Exercise aim - The lines to repeat are those below from the one containing "Al -3.974 1.987 1.953" down to the one containing "Ga 0 -0.018 8.004", both included; reproduce them exactly and nothing else.

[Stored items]
Relaxed structures: Zn3GaAl12

One point defect at a time was put into Zn3GaAl12: Al vacancy (site 3 of 5); Ga-on-Al antisite (site 5 of 5); Zn vacancy (site 1 of 2). The perfect cell has 32 atoms. Its lattice was held, and the atoms relaxed.

Zn3GaAl12 (P4/mmm), relaxed in r2SCAN (VASP):
{"group": "P4/mmm", "cell": {"a": 3.974, "c": 15.934}, "sites": [["Al", "1c", 0.5, 0.5, 0], ["Al", "1d", 0.5, 0.5, 0.5], ["Al", "2h", 0.5, 0.5, 0.2488], ["Al", "4i", 0, 0.5, 0.1242], ["Al", "4i", 0, 0.5, 0.3731], ["Ga", "1b", 0, 0, 0.5], ["Zn", "1a", 0, 0, 0], ["Zn", "2g", 0, 0, 0.2499]]}

Zn3GaAl12 (P4/mmm), relaxed in PBEsol (VASP):
{"group": "P4/mmm", "cell": {"a": 3.99, "c": 15.995}, "sites": [["Al", "1c", 0.5, 0.5, 0], ["Al", "1d", 0.5, 0.5, 0.5], ["Al", "2h", 0.5, 0.5, 0.2487], ["Al", "4i", 0, 0.5, 0.1242], ["Al", "4i", 0, 0.5, 0.373], ["Ga", "1b", 0, 0, 0.5], ["Zn", "1a", 0, 0, 0], ["Zn", "2g", 0, 0, 0.2498]]}

A neutral Al vacancy (site 3 of 5) in Zn3GaAl12 (P4/mmm), 32-atom cell, relaxed in r2SCAN (VASP):
{"group": "I4mm", "cell": {"a": 5.62, "c": 31.869}, "sites": [["Al", "2a", 0, 0, 0.0009], ["Al", "2a", 0, 0, 0.2495], ["Al", "2a", 0, 0, 0.3751], ["Al", "2a", 0, 0, 0.5026], ["Al", "2a", 0, 0, 0.6248], ["Al", "2a", 0, 0, 0.7475], ["Al", "2a", 0, 0, 0.8757], ["Al", "8c", 0.245, 0.245, 0.1845], ["Al", "8c", 0.2455, 0.2455, 0.0647], ["Al", "8c", 0.2492, 0.2492, 0.4382], ["Al", "8c", 0.2493, 0.2493, 0.8127], ["Ga", "4b", 0, 0.5, 0.2495], ["Zn", "4b", 0, 0.5, 0.0006], ["Zn", "4b", 0, 0.5, 0.125], ["Zn", "4b", 0, 0.5, 0.3746]]}

A neutral Al vacancy (site 3 of 5) in Zn3GaAl12 (P4/mmm), 32-atom cell, relaxed in PBEsol (VASP):
{"group": "I4mm", "cell": {"a": 5.643, "c": 31.991}, "sites": [["Al", "2a", 0, 0, 0.0009], ["Al", "2a", 0, 0, 0.2495], ["Al", "2a", 0, 0, 0.3751], ["Al", "2a", 0, 0, 0.503], ["Al", "2a", 0, 0, 0.6248], ["Al", "2a", 0, 0, 0.7471], ["Al", "2a", 0, 0, 0.8758], ["Al", "8c", 0.2441, 0.2441, 0.1841], ["Al", "8c", 0.2446, 0.2446, 0.0651], ["Al", "8c", 0.249, 0.249, 0.4383], ["Al", "8c", 0.2491, 0.2491, 0.8126], ["Ga", "4b", 0, 0.5, 0.2492], ["Zn", "4b", 0, 0.5, 0.0007], ["Zn", "4b", 0, 0.5, 0.125], ["Zn", "4b", 0, 0.5, 0.3746]]}

A neutral Ga-on-Al antisite (site 5 of 5) in Zn3GaAl12 (P4/mmm), 32-atom cell, relaxed in r2SCAN (VASP):
32
Lattice="-3.9737 3.9737 0 -3.9737 -3.9737 0 3.9737 0 15.9344" pbc="T T T"
Al -3.974 -1.987 1.983
Al -5.961 0 1.97
Al -1.987 0 1.97
Al -3.974 1.987 1.953
Zn -3.974 0.036 3.948
Zn 0 -0.036 3.948
Al -1.983 -1.987 3.953
Al -1.991 1.987 3.953
Ga -3.974 -1.987 5.911
Al -5.961 0 5.954
Al -1.987 0 5.954
Al -3.974 1.987 5.954
Al -1.997 -1.987 7.979
Ga -3.974 0.018 8.004
Ga 0 -0.018 8.004
Al -1.976 1.987 7.979
Al 0 -1.987 9.999
Al -1.987 0 10.002
Al 1.987 0 10.002
Al 0 1.987 9.998
Al -1.988 -1.987 11.974
Zn -3.974 -0.002 11.961
Zn 0 0.002 11.961
Al -1.985 1.987 11.974
Al 0 -1.987 13.949
Al -1.987 0 13.955
Al 1.987 0 13.955
Al 0 1.987 13.96
Zn 0 -3.963 15.925
Al -1.983 -1.987 15.931
Al 1.983 -1.987 15.931
Zn 0 -0.011 15.925

A neutral Ga-on-Al antisite (site 5 of 5) in Zn3GaAl12 (P4/mmm), 32-atom cell, relaxed in PBEsol (VASP):
32
Lattice="-3.9902 3.9902 0 -3.9902 -3.9902 0 3.9902 0 15.9953" pbc="T T T"
Al -3.99 -1.995 1.993
Al -5.985 0 1.982
Al -1.995 0 1.982
Al -3.99 1.995 1.968
Al -1.992 -1.995 3.972
Zn -3.99 0.027 3.971
Zn 0 -0.027 3.971
Al -1.999 1.995 3.972
Ga -3.99 -1.995 5.938
Al -5.985 0 5.975
Al -1.995 0 5.975
Al -3.99 1.995 5.975
Al -2.009 -1.995 8.005
Ga -3.99 0.019 8.026
Ga 0 -0.019 8.026
Al -1.981 1.995 8.005
Al 0 -1.995 10.034
Al -1.995 0 10.038
Al 1.995 0 10.038
Al 0 1.995 10.035
Al -1.996 -1.995 12.019
Zn -3.99 -0.002 12.003
Zn 0 0.002 12.003
Al -1.995 1.995 12.019
Al 0 -1.995 14.002
Al -1.995 0 14.007
Al 1.995 0 14.007
Al 0 1.995 14.011
Zn 0 -3.986 15.989
Al -1.99 -1.995 15.993
Al 1.99 -1.995 15.993
Zn 0 -0.005 15.989

A neutral Zn vacancy (site 1 of 2) in Zn3GaAl12 (P4/mmm), 32-atom cell, relaxed in r2SCAN (VASP):
{"group": "I4/mmm", "cell": {"a": 5.62, "c": 31.869}, "sites": [["Al", "4c", 0, 0.5, 0], ["Al", "4d", 0, 0.5, 0.25], ["Al", "8g", 0, 0.5, 0.1243], ["Al", "16m", 0.2454, 0.2454, 0.061], ["Al", "16m", 0.2483, 0.2483, 0.3136], ["Ga", "4e", 0, 0, 0.2493], ["Zn", "2b", 0, 0, 0.5], ["Zn", "4e", 0, 0, 0.1262], ["Zn", "4e", 0, 0, 0.3774]]}

A neutral Zn vacancy (site 1 of 2) in Zn3GaAl12 (P4/mmm), 32-atom cell, relaxed in PBEsol (VASP):
{"group": "I4/mmm", "cell": {"a": 5.643, "c": 31.991}, "sites": [["Al", "4c", 0, 0.5, 0], ["Al", "4d", 0, 0.5, 0.25], ["Al", "8g", 0, 0.5, 0.1241], ["Al", "16m", 0.2451, 0.2451, 0.0609], ["Al", "16m", 0.2482, 0.2482, 0.3137], ["Ga", "4e", 0, 0, 0.2493], ["Zn", "2b", 0, 0, 0.5], ["Zn", "4e", 0, 0, 0.1262], ["Zn", "4e", 0, 0, 0.3776]]}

Task response -
Al -3.974 1.987 1.953
Zn -3.974 0.036 3.948
Zn 0 -0.036 3.948
Al -1.983 -1.987 3.953
Al -1.991 1.987 3.953
Ga -3.974 -1.987 5.911
Al -5.961 0 5.954
Al -1.987 0 5.954
Al -3.974 1.987 5.954
Al -1.997 -1.987 7.979
Ga -3.974 0.018 8.004
Ga 0 -0.018 8.004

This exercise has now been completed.